Someone starts a vision with a vision, a dream, and a passion.

They want to provide quality healthcare to individuals. They want to put financial advice in the hands of young people moving into adulthood. They want to deliver news and opinions to the curious and entrepreneurial reader.

At what point do companies like these stop caring about users? How do these visionaries live with phone systems as daunting and frustrating as navigating across the Atlantic? How do these dreamers accept customer service policies that leave customers shouldering the burden and scrambling?

At some point, the people at the top of companies stop making innovations and start making excuses.

"We provide better service than some of our competitors."
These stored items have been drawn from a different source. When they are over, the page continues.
Simulation summary

InSc2Y3N6 (Cmmm), (010) facet, slab thickness = 14.2 Å by HSEsol => calculated bandgap energy 1.28 eV
VNiO4 (C2/c) by DFT (PBEsol) => maximum spin magnetic moment on a single atom 0.729 Bohr magnetons
HgCd4O5 (C2/m), (100) facet, slab thickness = 19.3 Å by optPBE-vdW => workfunction 5.01 eV
Sr2CuO2Cl2 (I4/mmm), S substituting for Cl, 1 in 10 by PBEsol+DMFT => largest local d moment surviving at long times in the paramagnet 0.672 Bohr magnetons, maximum equal-time d-shell moment 0.944 Bohr magnetons
TaNb2MoS8 (Cm), neutral Ta-on-Nb antisite (site 1 of 2), 24-atom cell, from the pure elements by HSE06+D3(BJ) (remark: doubtful: it includes the strain energy of another functional's geometry) => defect formation enthalpy ΔH_f -0.09 eV
Sn4Pd3IrCa2 (P-4m2) by r2SCAN meta-GGA => average DOS within approximately ±0.4 eV of the Fermi level 0.432 states/eV per atom
MoSc2Si2 (P4/mbm), (100) facet, slab thickness = 10.0 Å by r2SCAN meta-GGA => surface energy σ 2.33 J m⁻²
HfScMg, (100) surface slab, approx. thickness 8 Å, Zn instead of the outermost Mg by HSE12+SOC => workfunction 3.49 eV
Pt2Si3 (P6_3/mmc), platinum-site germanium, 1 out of 12 by r2SCAN meta-GGA => cell length a 3.943 angstrom, lattice parameter c 11.97 angstrom, average distance from the dopant site to its 8 nearest neighbors 2.671 angstrom, volumetric strain based on volume per atom 1.360 %
VBa2N3 (Cmcm), neutral vanadium monovacancy, periodic cell with 36 atoms by r2SCAN meta-GGA => average outward movement of the atoms coordinating the defect site 0.342 angstrom, largest displacement magnitude among host-lattice atoms 0.523 angstrom
MoNbS2Se2, sulfur-site tellurium (next to 1 Mo and 2 Nb) in a sheet, 1 out of 12 by DFT (PBEsol) => average DOS within approximately ±0.4 eV of the Fermi level 0.585 states/eV per atom
NiIrO4, (001) surface slab, ca. 10 Å thick, in the ordered crystal's own setting, outermost O sites occupied by N by r2SCAN meta-GGA (remark: doubtful) => workfunction 5.89 eV
Cu3Co3Te8 (R-3m) by r2SCAN meta-GGA => average DOS within approximately ±0.4 eV of the Fermi level 0.447 states/eV per atom
Th3Pt4 (R-3), Ir substituting for Pt (site 3 of 3), 12.5% Ir by SCAN => average DOS within approximately ±0.4 eV of the Fermi level 0.614 states/eV per atom
Au3ScO6 (P-1), gold-site platinum (site 1 of 3), 1 out of 9 by rVV10 => calculated max. energy gap near E_F 0.491 eV, calculated highest occupied to lowest unoccupied eigenvalue gap 0.036 eV
In2Sb4Se4Te5, 2D form by WC (remark: doubtful) => ionisation energy 5.13 eV
CrNb (Pm-3m), neutral antisite chromium on the niobium sublattice, 32-atom host supercell, Cr-rich regime by r2SCAN-L (remark: doubtful: it includes the strain energy of another functional's geometry) => defect formation enthalpy ΔH_f 0.67 eV
Ag3NiHf2 (P4mm), (110) facet, slab thickness = 4.8 Å by r2SCAN meta-GGA (remark: doubtful: a missing or small moment may come from starting with too little spin, or none) => magnetization M 0.00 μB per atom
La8CuSn2 (P-1), (010) surface, 12.9 Å film by r2SCAN meta-GGA => average DOS within approximately ±0.2 eV of the Fermi level 0.880 states/eV per atom
Zr2Si2TeSe (P4mm) by r2SCAN meta-GGA => cell length a 3.627 angstrom, lattice parameter c 9.627 angstrom, mass density 5.837 g/cm^3, avg. NN distance r_NN 2.734 angstrom, average bond length from Se to its 4 closest atoms 2.774 angstrom
Zr2N (P-3m1), (10-10) facet, slab thickness = 8.5 Å by v2-sregTM => average DOS within approximately ±0.2 eV of the Fermi level 1.239 states/eV per atom
MoReS2Te2 (Imm2), neutral S-on-Re antisite, 24-atom cell, from the pure elements by r2SCAN meta-GGA => defect formation enthalpy ΔH_f 2.96 eV
Au8Ag3 (C2/m) by DFT (PBEsol) => Debye temperature Θ_D from the average sound velocity 174.8 K
Tl2CSe3 (C2/c) by revPBE0 => calculated bandgap energy 2.70 eV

"We're working as quickly as possible to upgrade our network."

"It's because potential customers are ignorant of our value."

Bull. It's because you've lost your way. You used to be passionate and focused on your dream. Now you're focused on your bottom-line, and you've lost your desire for meaning and perfection.

A simple charge

Make it easy for people to use your product or service. Shoulder every possible burden for your consumer. Let them talk to humans instead of machines. Make their interactions with you a pleasure instead of a burden.

Eventually, you just might end up with $40 billion on hand.

What, you want 10 ways? All right.

  • Send them email updates instead of making them log in
  • Have a human answer your phone line in less than four rings, guaranteed.
  • Whenever someone complains, give them something free, and send a hand-written apology letter.
  • Pay someone to be in charge of your user experience online. Someone good.
  • Let people login to your site with their email address.
  • Have your executives answer phone calls and emails personally, for two hours each week.
  • Apologize, early and often. Your customers are right, and you're wrong.
  • Actively engage in social media. Don't bother with an account if it's not personal or interactive.
  • Let users choose a charity to donate 5% of their sale to.
  • Give random customers something free. Every 500th customer gets a gift card. Something like that. Don't publicize it, just do it.

These are the things that make your dream a pleasure to use. And when you don't do them, eventually, people find something else that is a pleasure.